The so-called Syrian Observatory for Human Rights said the army was also bombing Daesh positions in the nearby Province of Sweida.
The bombing comes after the macabre terror group attacked the provincial capital and nearby villages on Wednesday, killing more than 220 people.
It also took hostages from among local people, with a non-Syrian source close to Damascus, saying that an informal communications channel had been opened to try to release them.
Daesh leaked photos of 14 women from Sweida, saying they were kidnapped from their houses. The militants have threatened to harm the hostages if the Syrian army does not halt its offensive in the Yarmouk Valley near Jordan and the Golan Heights, the Jerusalem Post said.
Several top militant commanders have reportedly fled southern Syria to Israel in the face of army advances after hundreds of Western-backed "White Helmets" were evacuated to Jordan in a coordinated operation.
Syria has denounced the Israeli evacuation of the White Helmets as a “scandal,” which was reportedly in the works for some time but was sped up after a recent NATO summit in Brussels.

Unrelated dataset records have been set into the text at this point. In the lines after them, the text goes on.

Relaxed structures: R-3m MgCN2(01-12) on I222 Ag2BaSnS4(001)

6 cells of MgCN2(01-12) on 2 of Ag2BaSnS4(001), with [2-1-10] along [110]; the film is strained by +2.7% and −3.2% in the plane and +1.1% along its normal. The learned potential PET-MAD placed the film on the substrate, for up to three pairs of terminations. DFT then relaxed up to 6 Å on each side of the interface, with the rest of the substrate held and the rest of the film rigid, and the same atoms of each slab alone.

The interface (24 Ag, 12 Ba, 42 C, 42 Mg, 84 N, 48 S and 12 Sn atoms), relaxed in r2SCAN+rVV10:
264
Lattice="6.8451 7.1502 0 -6.8451 7.1502 0 0 0 56" pbc="T T F"
S -4.937 5.763 7.19
S 1.908 5.763 7.19
S -1.927 8.564 7.191
S 4.918 8.564 7.191
Ag -0.009 0.015 7.26
Ag -0.009 7.165 7.26
Sn -3.429 7.159 8.437
Sn 3.416 7.159 8.437
Ba 0.001 3.582 8.7
Ba 0.001 10.732 8.7
S -2.082 5.752 9.894
S 4.763 5.752 9.894
S -4.769 8.562 9.906
S 2.076 8.562 9.906
Ag -0.001 0.006 10.217
Ag -0.001 7.156 10.217
Ag -3.425 3.58 11.027
Ag 3.42 3.58 11.027
S -1.383 2.164 11.252
S 1.377 4.994 11.255
S -1.383 9.314 11.252
S 1.376 12.144 11.255
Sn 0 3.575 12.611
Ba -3.423 7.15 12.611
Ba 3.423 7.15 12.611
Sn 0 10.725 12.611
S 1.39 2.184 13.989
S -1.39 4.966 13.989
S 1.39 9.334 13.989
S -1.39 12.116 13.989
Ag -3.423 3.575 14.134
Ag 3.423 3.575 14.134
Ag 0 0 15.132
Ag 0 7.15 15.132
S -4.813 5.759 15.276
S 2.032 5.759 15.276
S -2.032 8.541 15.276
S 4.813 8.541 15.276
Ba 0 3.575 16.655
Sn -3.423 7.15 16.655
Sn 3.423 7.15 16.655
Ba 0 10.725 16.655
S -2.032 5.759 18.034
S 4.813 5.759 18.034
S -4.813 8.541 18.034
S 2.032 8.541 18.034
Ag 0 0 18.179
Ag 0 7.15 18.179
Ag -3.423 3.575 19.177
Ag 3.423 3.575 19.177
S -1.39 2.184 19.321
S 1.39 4.966 19.321
S -1.39 9.334 19.321
S 1.39 12.116 19.321
Sn 0 3.575 20.7
Ba -3.423 7.15 20.7
Ba 3.423 7.15 20.7
Sn 0 10.725 20.7
S 1.39 2.184 22.079
S -1.39 4.966 22.079
S 1.39 9.334 22.079
S -1.39 12.116 22.079
Ag -3.423 3.575 22.223
Ag 3.423 3.575 22.223
Ag 0 0 23.221
Ag 0 7.15 23.221
S -4.813 5.759 23.366
S 2.032 5.759 23.366
S -2.032 8.541 23.366
S 4.813 8.541 23.366
Ba 0 3.575 24.745
Sn -3.423 7.15 24.745
Sn 3.423 7.15 24.745
Ba 0 10.725 24.745
S -2.037 5.747 26.107
S 4.789 5.736 26.108
S -4.782 8.565 26.114
S 2.039 8.55 26.117
Ag 0.002 0.002 26.347
Ag 0.002 7.144 26.341
Ag -3.414 3.572 26.939
Ag -3.405 10.722 26.934
S -1.382 2.125 27.423
S 1.393 12.167 27.408
S 1.378 4.957 27.468
S -1.358 9.326 27.501
Sn -0.018 3.531 28.83
Ba -3.39 7.138 28.804
Ba 3.384 7.137 28.815
Sn 0.026 10.791 28.838
Ag -3.386 3.595 29.834
Ag -3.397 10.682 29.858
S 1.502 2.083 30.007
S -1.486 5.021 29.989
S 1.537 9.343 30.033
S -1.52 12.205 29.986
N 3.003 6.427 31.899
N -2.761 7.559 31.889
N 5.272 8.737 31.98
N 1.878 12.325 32.003
N 0.744 4.062 32.343
N -0.544 9.903 32.327
Mg 0.532 1.934 32.538
C -2.309 2.424 32.477
C -5.706 6.034 32.457
C 2.246 7.211 32.466
C -3.428 8.414 32.469
Mg -2.905 5.447 32.59
Mg 5.097 6.654 32.571
Mg 1.584 10.217 32.565
Mg 2.782 4.344 32.714
C -0.032 4.912 32.709
Mg -0.7 7.858 32.694
C -1.255 10.798 32.718
N -6.449 6.899 32.931
N -3.057 3.278 32.97
N 1.487 8.002 33.026
N -4.097 9.277 33.036
N -0.832 5.775 33.084
N -1.975 11.723 33.109
N 0.235 2.134 34.694
N -3.229 5.705 34.699
N 4.807 6.95 34.69
N 1.372 10.483 34.705
N 2.522 4.547 34.795
N -0.943 8.089 34.783
C -0.487 2.986 35.193
Mg -3.344 3.577 35.168
Mg -1.085 5.973 35.222
C -3.932 6.57 35.201
Mg -6.752 7.173 35.159
C 4.075 7.788 35.197
Mg 1.212 8.354 35.194
Mg -4.475 9.552 35.195
C 0.659 11.344 35.201
Mg -2.196 11.965 35.229
C 1.783 5.398 35.265
C -1.648 8.964 35.259
N -1.21 3.839 35.693
N 1.047 6.252 35.732
N -4.632 7.437 35.704
N 3.34 8.621 35.706
N -2.355 9.838 35.733
N -0.053 12.207 35.698
N -0.254 0.307 37.348
N 2.028 2.691 37.348
N -3.676 3.882 37.348
N 4.31 5.074 37.348
N -1.395 6.266 37.348
N 0.887 8.649 37.348
C -0.946 1.185 37.844
C 1.336 3.568 37.844
Mg -1.52 4.164 37.844
C -4.368 4.76 37.844
C 3.618 5.952 37.844
Mg 0.762 6.547 37.844
C -2.087 7.143 37.844
Mg -4.942 7.739 37.844
Mg 3.044 8.931 37.844
C 0.195 9.527 37.844
Mg -2.66 10.122 37.844
Mg -0.379 12.506 37.844
N -1.64 2.061 38.34
N 0.642 4.444 38.34
N -5.062 5.636 38.34
N 2.924 6.827 38.34
N -2.78 8.019 38.34
N -0.499 10.402 38.34
N -1.834 4.341 39.985
N 0.448 6.724 39.985
N -5.256 7.916 39.985
N 2.73 9.108 39.985
N -2.975 10.3 39.985
N -0.693 12.683 39.985
C 0.897 1.643 40.482
Mg -1.959 2.239 40.481
C 3.178 4.027 40.482
Mg 0.323 4.623 40.481
C -2.526 5.219 40.482
Mg -5.381 5.814 40.481
C 5.46 6.41 40.482
Mg 2.605 7.006 40.481
C -0.244 7.602 40.482
Mg -3.1 8.198 40.481
C 2.038 9.985 40.482
Mg -0.818 10.581 40.481
N 0.203 2.519 40.977
N 2.485 4.903 40.977
N -3.22 6.094 40.977
N 4.766 7.286 40.977
N -0.938 8.478 40.977
N 1.344 10.861 40.977
N -2.273 2.416 42.623
N 0.009 4.8 42.623
N -5.695 5.992 42.623
N 2.291 7.183 42.623
N -3.414 8.375 42.623
N -1.132 10.758 42.623
Mg -0.116 2.698 43.119
C -2.965 3.294 43.119
Mg 2.166 5.081 43.119
C -0.683 5.677 43.119
Mg -3.539 6.273 43.119
C -6.388 6.869 43.119
Mg 4.447 7.465 43.119
C 1.598 8.061 43.119
Mg -1.257 8.656 43.119
C -4.106 9.252 43.119
Mg 1.025 11.04 43.119
C -1.824 11.636 43.119
N -0.236 0.595 43.614
N 2.045 2.978 43.614
N -3.659 4.17 43.614
N 4.327 5.361 43.614
N -1.377 6.553 43.614
N 0.905 8.937 43.614
N -0.427 3.002 45.249
N 1.855 5.386 45.249
N -3.85 6.577 45.249
N 4.136 7.769 45.249
N -1.568 8.961 45.249
N 0.714 11.344 45.249
C -1.148 3.864 45.722
C 1.134 6.248 45.722
C -4.571 7.439 45.722
C 3.415 8.631 45.722
C -2.289 9.823 45.722
C -0.007 12.206 45.722
Mg -0.581 0.89 45.772
Mg 1.7 3.273 45.772
Mg -4.004 4.465 45.772
Mg 3.982 5.657 45.772
Mg -1.722 6.849 45.772
Mg 0.56 9.232 45.772
N -1.869 4.722 46.199
N 0.413 7.105 46.199
N -5.292 8.297 46.199
N 2.694 9.489 46.199
N -3.01 10.68 46.199
N -0.728 13.064 46.199
N -0.836 1.129 47.979
N 1.446 3.512 47.979
N -4.259 4.704 47.979
N 3.727 5.896 47.979
N -1.977 7.088 47.979
N 0.305 9.471 47.979
Mg -2.099 4.939 48.305
Mg 0.182 7.322 48.305
Mg -5.522 8.514 48.305
Mg 2.464 9.706 48.305
Mg -3.24 10.897 48.305
Mg -0.959 13.281 48.305
C -1.586 2.014 48.411
C 0.696 4.397 48.411
C -5.009 5.589 48.411
C 2.977 6.781 48.411
C -2.727 7.972 48.411
C -0.445 10.356 48.411
N -2.324 2.883 48.815
N -0.042 5.267 48.815
N -5.747 6.458 48.815
N 2.239 7.65 48.815
N -3.465 8.842 48.815
N -1.183 11.225 48.815

The strained slab of R-3m MgCN2(01-12) alone (42 C, 42 Mg and 84 N atoms), relaxed in r2SCAN+rVV10:
168
Lattice="6.8451 7.1502 0 -6.8451 7.1502 0 0 0 30.24" pbc="T T F"
N 0.679 3.987 6.773
N 2.96 6.37 6.772
N -2.744 7.562 6.772
N 5.242 8.753 6.773
N -0.462 9.945 6.772
N 1.82 12.329 6.773
C -2.345 2.471 7.182
C -0.063 4.855 7.182
C -5.768 6.046 7.182
C 2.218 7.238 7.182
C -3.486 8.43 7.182
C -1.204 10.813 7.182
Mg 0.448 1.935 7.305
Mg 2.729 4.318 7.306
Mg -2.975 5.51 7.305
Mg 5.011 6.701 7.306
Mg -0.693 7.893 7.305
Mg 1.589 10.276 7.305
N -3.098 3.355 7.614
N -0.816 5.738 7.614
N -6.521 6.93 7.614
N 1.465 8.122 7.614
N -4.239 9.314 7.614
N -1.957 11.697 7.614
N 0.218 2.141 9.401
N 2.5 4.524 9.401
N -3.205 5.716 9.401
N 4.781 6.908 9.401
N -0.923 8.099 9.401
N 1.359 10.483 9.401
Mg -3.352 3.595 9.833
Mg -1.071 5.978 9.833
Mg -6.775 7.17 9.832
Mg 1.211 8.362 9.833
Mg -4.493 9.553 9.833
Mg -2.211 11.937 9.833
C -0.504 3.005 9.874
C 1.778 5.388 9.874
C -3.927 6.58 9.874
C 4.059 7.772 9.874
C -1.645 8.963 9.874
C 0.637 11.347 9.874
N -1.226 3.869 10.345
N 1.055 6.253 10.345
N -4.649 7.444 10.345
N 3.337 8.636 10.345
N -2.367 9.828 10.345
N -0.085 12.211 10.345
N -0.266 0.309 11.989
N 2.016 2.693 11.989
N -3.688 3.885 11.989
N 4.298 5.076 11.989
N -1.407 6.268 11.989
N 0.875 8.651 11.989
C -0.958 1.187 12.486
C 1.324 3.57 12.486
Mg -1.532 4.166 12.485
C -4.38 4.762 12.486
C 3.606 5.954 12.486
Mg 0.75 6.549 12.485
C -2.099 7.145 12.486
Mg -4.954 7.741 12.485
Mg 3.032 8.933 12.485
C 0.183 9.529 12.486
Mg -2.672 10.125 12.485
Mg -0.391 12.508 12.485
N -1.652 2.063 12.981
N 0.63 4.446 12.981
N -5.074 5.638 12.981
N 2.912 6.83 12.981
N -2.792 8.021 12.981
N -0.511 10.405 12.981
N -1.846 4.343 14.627
N 0.436 6.727 14.627
N -5.268 7.918 14.627
N 2.718 9.11 14.627
N -2.987 10.302 14.627
N -0.705 12.685 14.627
C 0.885 1.646 15.123
Mg -1.971 2.241 15.123
C 3.167 4.029 15.123
Mg 0.311 4.625 15.123
C -2.538 5.221 15.123
Mg -5.393 5.816 15.123
C 5.448 6.412 15.123
Mg 2.593 7.008 15.123
C -0.256 7.604 15.123
Mg -3.112 8.2 15.123
C 2.026 9.988 15.123
Mg -0.83 10.583 15.123
N 0.191 2.522 15.618
N 2.473 4.905 15.618
N -3.232 6.097 15.618
N 4.754 7.288 15.618
N -0.95 8.48 15.618
N 1.332 10.863 15.618
N -2.285 2.419 17.264
N -0.003 4.802 17.264
N -5.707 5.994 17.264
N 2.279 7.186 17.264
N -3.426 8.377 17.264
N -1.144 10.761 17.264
Mg -0.128 2.7 17.76
C -2.977 3.296 17.76
Mg 2.154 5.083 17.76
C -0.695 5.679 17.76
Mg -3.551 6.275 17.76
C -6.399 6.871 17.76
Mg 4.435 7.467 17.76
C 1.587 8.063 17.76
Mg -1.269 8.659 17.76
C -4.118 9.255 17.76
Mg 1.013 11.042 17.76
C -1.836 11.638 17.76
N -0.248 0.597 18.256
N 2.034 2.98 18.256
N -3.671 4.172 18.256
N 4.315 5.364 18.256
N -1.389 6.555 18.256
N 0.893 8.939 18.256
N -0.439 3.005 19.89
N 1.843 5.388 19.89
N -3.862 6.58 19.89
N 4.124 7.771 19.89
N -1.58 8.963 19.89
N 0.702 11.347 19.89
Mg -0.593 0.892 20.413
Mg 1.689 3.276 20.413
C -1.16 3.866 20.363
Mg -4.016 4.467 20.413
Mg 3.97 5.659 20.413
C 1.122 6.25 20.363
Mg -1.734 6.851 20.413
C -4.583 7.442 20.363
C 3.403 8.633 20.363
Mg 0.548 9.234 20.413
C -2.301 9.825 20.363
C -0.019 12.208 20.363
N -1.881 4.724 20.84
N 0.401 7.107 20.84
N -5.304 8.299 20.84
N 2.682 9.491 20.84
N -3.022 10.682 20.84
N -0.74 13.066 20.84
N -0.848 1.131 22.62
N 1.433 3.515 22.62
N -4.271 4.706 22.62
N 3.715 5.898 22.62
N -1.989 7.09 22.62
N 0.293 9.473 22.62
Mg -2.111 4.941 22.947
Mg 0.17 7.324 22.947
Mg -5.534 8.516 22.947
Mg 2.452 9.708 22.947
Mg -3.252 10.9 22.947
Mg -0.97 13.283 22.947
C -1.598 2.016 23.053
C 0.684 4.399 23.053
C -5.021 5.591 23.053
C 2.965 6.783 23.053
C -2.739 7.974 23.053
C -0.457 10.358 23.053
N -2.336 2.885 23.456
N -0.054 5.269 23.456
N -5.759 6.461 23.456
N 2.227 7.652 23.456
N -3.477 8.844 23.456
N -1.195 11.227 23.456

The self-described volunteer rescue group stands accused of being the "media arm" for Takfiri groups, and has been charged with staging false flag chemical attacks in a bid to prompt a Western military intervention in Syria.
Israel has stressed that it was not intervening in the ongoing fighting in Syria. Just last week, an Israeli airstrike hit a military post in the city of Misyaf in Hama Province.